An online hyper-volume action bounding approach for accelerating the process of deep reinforcement learning from multiple controllers

Abstract

This paper fuses ideas from reinforcement learning (RL), Learning from Demonstration (LfD), and Ensemble Learning into a single paradigm. Knowledge from a mixture of control algorithms (experts) are used to constrain the action space of the agent, enabling faster RL refining of a control policy, by avoiding unnecessary explorative actions. Domain-specific knowledge of each expert is exploited. However, the resulting policy is robust against errors of individual experts, since it is refined by a RL reward function without copying any particular demonstration. Our method has the potential to supplement existing RLfD methods when multiple algorithmic approaches are available to function as experts, specifically in tasks involving continuous action spaces. We illustrate our method in the context of a visual servoing (VS) task, in which a 7-DoF robot arm is controlled to maintain a desired pose relative to a target object.

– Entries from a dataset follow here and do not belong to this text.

Relaxed structures from a DFT study of Ag on Ti's site in TiSi2 (Fddd)

They can include metastable forms and reference structures, such as a clean host or a free molecule. Learned potentials proposed many of the starting structures, and made any amorphous part.

A periodic cell (AgSi64Ti31), relaxed in PBEsol:
96
Lattice="0 8.1787 -8.4994 0 -8.1787 -8.4994 -9.5211 8.1787 0" pbc="T T T"
Si -1.191 -0.683 -14.876
Ti -1.191 2.047 -14.876
Si -3.583 3.385 -14.877
Si -5.945 4.816 -14.876
Ti -8.335 6.154 -14.879
Si -8.321 8.887 -14.877
Si -2.39 1.341 -12.765
Si -4.762 2.758 -12.758
Ti -7.156 4.08 -12.756
Ti -2.389 4.087 -12.757
Si -4.768 5.423 -12.753
Si -7.135 6.848 -12.753
Ti -9.514 8.185 -12.757
Si -7.142 9.514 -12.758
Si -9.513 10.93 -12.765
Si -2.379 -1.324 -12.744
Si -9.514 5.414 -12.75
Si -1.202 -4.811 -10.605
Ti -1.192 -2.043 -10.626
Si -3.568 -0.7 -10.628
Si -5.952 0.696 -10.626
Si -1.202 0.725 -10.647
Ti -8.336 2.043 -10.614
Ti -3.567 2.043 -10.638
Si -5.952 3.373 -10.626
Si -1.181 3.367 -10.646
Si -8.331 4.799 -10.62
Si -3.573 4.798 -10.632
Ti -5.952 6.136 -10.626
Ti -1.19 6.135 -10.626
Si -8.331 7.473 -10.632
Si -3.573 7.473 -10.62
Si -5.952 8.899 -10.626
Ti -8.337 10.229 -10.638
Si -8.336 12.972 -10.628
Si -2.413 2.834 -8.554
Si -9.491 9.437 -8.554
Si -2.39 -5.427 -8.487
Ti -4.761 -4.083 -8.504
Si -2.379 -2.761 -8.509
Si -4.756 -1.339 -8.504
Ti -7.142 -0.003 -8.504
Ti -2.368 -0.013 -8.506
Si -9.513 1.341 -8.487
Si -4.768 1.356 -8.518
Si -7.141 2.757 -8.494
Ti -9.514 4.087 -8.495
Ti -4.747 4.08 -8.496
Ti -0.015 4.106 -8.506
Si -7.135 5.423 -8.499
Si -2.389 5.413 -8.502
Si -4.768 6.848 -8.499
Si -9.514 6.858 -8.502
Si -0.003 6.854 -8.508
Ti -7.156 8.191 -8.496
Ti -2.389 8.185 -8.495
Si -4.762 9.514 -8.494
Si -7.137 10.915 -8.518
Si -7.147 13.61 -8.504
Si -1.191 -3.403 -6.376
Ti -3.568 -2.061 -6.379
Si -1.192 -0.858 -6.376
Si -5.959 -0.723 -6.377
Si -3.668 0.631 -6.408
Ti -5.937 2.046 -6.376
Ag -1.19 2.047 -6.374
Si -8.32 3.385 -6.374
Si -5.959 4.816 -6.376
Si -1.191 4.952 -6.377
Ti -8.335 6.118 -6.373
Ti -3.568 6.154 -6.373
Si -5.945 7.456 -6.376
Si -3.583 8.886 -6.375
Ti -5.966 10.225 -6.376
Si -8.235 11.641 -6.408
Si -3.668 3.462 -6.344
Si -8.235 8.81 -6.345
Si -2.39 -1.321 -4.25
Ti -4.748 0.012 -4.256
Si -0.003 -2.761 -4.244
Ti -0.014 -0.013 -4.246
Si -2.414 1.257 -4.199
Si -4.768 2.736 -4.234
Ti -7.142 4.096 -4.249
Ti -2.368 4.106 -4.246
Si -4.756 5.432 -4.248
Si -7.148 6.84 -4.248
Ti -4.761 8.175 -4.249
Si -7.136 9.536 -4.234
Si -9.489 11.014 -4.198
Si -1.18 0.725 -2.106
Ti -3.567 2.05 -2.114
Si -5.952 3.397 -2.126
Si -3.568 4.793 -2.124
Ti -5.952 6.136 -2.127
Si -8.336 7.479 -2.124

We explore four methods for bounding the actions of the RL agent during training. These methods include using a hypercube and convex hull with modified loss functions, ignoring actions outside the convex hull, and projecting actions onto the convex hull. We compare the training progress of each method using expert demonstrators, employing one expert demonstrator with the DAgger algorithm, and without using any demonstrators. Our experiments show that using the convex hull with a modified loss function not only accelerates learning but also provides the most optimal solution compared with other approaches. Furthermore, we demonstrate faster VS error convergence while maintaining higher manipulability of the arm, compared with classical image-based VS, position-based VS, and hybrid-decoupled VS.